# [Document segment]
● ● ● ●

Movement Excerpt: Self-Limiting Exercise

Movement: Functional Movement Systems
Gray Cook, Excerpt on Self-Limiting Exercise

Self-limiting exercises make us think, and even make us feel more connected to exercise and to movement. They demand greater engagement and produce greater physical awareness. Self-limiting exercises do not offer the easy confidence or quick mastery provided by a fitness machine.

The earliest exercise forms were self-limiting—they required mindfulness and technique. Idiot-proof equipment and the conditioning equivalent of training wheels did not exist. Great lifters learned to lift great; great fighters learned to fight great; great runners learned to run great. Their qualities and quantities were intertwined.


Click here to download a larger pdf of this self-limiting exercise chart

Self-limiting exercise demands mindfulness and an awareness of movement, alignment, balance and control. In self-limiting exercise, a person cannot just pop on the headphones and walk or run on the treadmill, fingering the playlist or watching the news on a well-placed monitor. Self-limiting exercise demands engagement.

● ● ● ●

# [Work item]
According to the excerpt on self-limiting exercise, what two things did the earliest exercise forms require?

# [Dataset entries]
● ● ● ●

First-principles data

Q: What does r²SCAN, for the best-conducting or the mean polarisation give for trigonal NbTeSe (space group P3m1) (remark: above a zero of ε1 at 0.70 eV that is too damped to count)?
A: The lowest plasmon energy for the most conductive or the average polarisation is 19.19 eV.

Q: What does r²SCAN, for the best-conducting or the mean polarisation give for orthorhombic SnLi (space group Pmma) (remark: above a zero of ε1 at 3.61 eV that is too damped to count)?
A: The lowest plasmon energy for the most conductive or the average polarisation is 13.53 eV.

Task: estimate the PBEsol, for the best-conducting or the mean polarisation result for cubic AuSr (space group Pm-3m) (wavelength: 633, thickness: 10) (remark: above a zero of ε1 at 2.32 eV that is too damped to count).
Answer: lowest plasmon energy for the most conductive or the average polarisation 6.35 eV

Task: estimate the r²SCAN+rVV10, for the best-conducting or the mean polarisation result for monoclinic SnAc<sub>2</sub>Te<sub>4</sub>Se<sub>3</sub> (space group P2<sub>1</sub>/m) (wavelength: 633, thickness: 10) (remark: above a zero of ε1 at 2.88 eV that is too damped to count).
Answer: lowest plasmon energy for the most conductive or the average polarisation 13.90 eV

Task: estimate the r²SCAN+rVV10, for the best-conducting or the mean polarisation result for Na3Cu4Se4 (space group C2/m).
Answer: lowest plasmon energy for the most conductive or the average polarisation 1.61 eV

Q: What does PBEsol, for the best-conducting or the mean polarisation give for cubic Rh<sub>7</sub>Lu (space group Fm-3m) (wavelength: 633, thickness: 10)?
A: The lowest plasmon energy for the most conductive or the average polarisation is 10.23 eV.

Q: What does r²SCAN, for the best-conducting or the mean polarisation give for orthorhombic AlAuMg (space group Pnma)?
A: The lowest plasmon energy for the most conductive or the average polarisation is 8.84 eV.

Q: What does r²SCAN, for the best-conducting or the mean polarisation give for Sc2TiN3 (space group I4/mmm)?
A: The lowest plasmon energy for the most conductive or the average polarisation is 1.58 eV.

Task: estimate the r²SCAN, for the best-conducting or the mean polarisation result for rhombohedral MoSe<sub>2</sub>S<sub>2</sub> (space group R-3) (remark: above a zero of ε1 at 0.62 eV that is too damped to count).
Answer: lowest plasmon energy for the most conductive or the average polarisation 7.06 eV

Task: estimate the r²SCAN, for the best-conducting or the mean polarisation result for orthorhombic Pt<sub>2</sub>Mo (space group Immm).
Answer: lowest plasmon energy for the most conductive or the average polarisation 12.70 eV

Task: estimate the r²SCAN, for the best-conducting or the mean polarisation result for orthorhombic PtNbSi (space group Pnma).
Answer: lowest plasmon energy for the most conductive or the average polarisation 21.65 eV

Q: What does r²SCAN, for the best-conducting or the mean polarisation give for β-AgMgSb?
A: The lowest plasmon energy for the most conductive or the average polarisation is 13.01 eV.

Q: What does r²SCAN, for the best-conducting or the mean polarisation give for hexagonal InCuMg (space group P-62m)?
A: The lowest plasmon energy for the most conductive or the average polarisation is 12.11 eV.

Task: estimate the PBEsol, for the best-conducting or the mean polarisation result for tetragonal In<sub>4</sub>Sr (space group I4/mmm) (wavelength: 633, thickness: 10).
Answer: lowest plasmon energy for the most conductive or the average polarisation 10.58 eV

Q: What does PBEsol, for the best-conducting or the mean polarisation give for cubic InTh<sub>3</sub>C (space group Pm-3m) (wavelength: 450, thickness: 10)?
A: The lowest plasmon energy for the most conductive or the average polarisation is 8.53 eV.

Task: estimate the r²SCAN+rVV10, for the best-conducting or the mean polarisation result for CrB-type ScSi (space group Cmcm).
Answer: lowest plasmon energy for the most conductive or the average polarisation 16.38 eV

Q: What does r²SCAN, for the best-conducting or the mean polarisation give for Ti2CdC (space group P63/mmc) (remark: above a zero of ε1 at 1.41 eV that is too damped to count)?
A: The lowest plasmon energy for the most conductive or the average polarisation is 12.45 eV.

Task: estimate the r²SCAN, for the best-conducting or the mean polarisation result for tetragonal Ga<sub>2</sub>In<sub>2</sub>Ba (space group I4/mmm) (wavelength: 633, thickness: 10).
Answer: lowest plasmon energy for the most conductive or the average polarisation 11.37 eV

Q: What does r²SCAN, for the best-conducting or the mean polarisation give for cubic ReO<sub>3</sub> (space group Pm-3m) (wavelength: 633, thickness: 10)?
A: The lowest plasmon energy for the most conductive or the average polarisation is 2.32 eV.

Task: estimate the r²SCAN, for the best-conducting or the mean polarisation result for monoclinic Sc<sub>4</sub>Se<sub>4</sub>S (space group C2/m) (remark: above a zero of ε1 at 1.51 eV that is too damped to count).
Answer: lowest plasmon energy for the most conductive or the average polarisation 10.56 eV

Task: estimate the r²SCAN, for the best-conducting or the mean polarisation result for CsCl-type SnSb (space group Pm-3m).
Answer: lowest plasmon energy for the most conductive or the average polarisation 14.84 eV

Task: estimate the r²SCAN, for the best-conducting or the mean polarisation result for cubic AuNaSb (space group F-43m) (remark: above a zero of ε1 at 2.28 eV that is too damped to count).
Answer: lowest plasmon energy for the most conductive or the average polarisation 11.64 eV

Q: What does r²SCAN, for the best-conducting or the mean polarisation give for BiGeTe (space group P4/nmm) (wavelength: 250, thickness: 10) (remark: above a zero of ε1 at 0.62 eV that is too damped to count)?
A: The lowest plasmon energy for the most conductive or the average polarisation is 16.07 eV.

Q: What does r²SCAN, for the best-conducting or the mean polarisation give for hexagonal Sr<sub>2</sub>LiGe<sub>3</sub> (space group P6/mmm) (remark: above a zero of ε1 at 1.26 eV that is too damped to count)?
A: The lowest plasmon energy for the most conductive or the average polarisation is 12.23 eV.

● ● ● ●

# [Solution for this task]
Mindfulness and technique.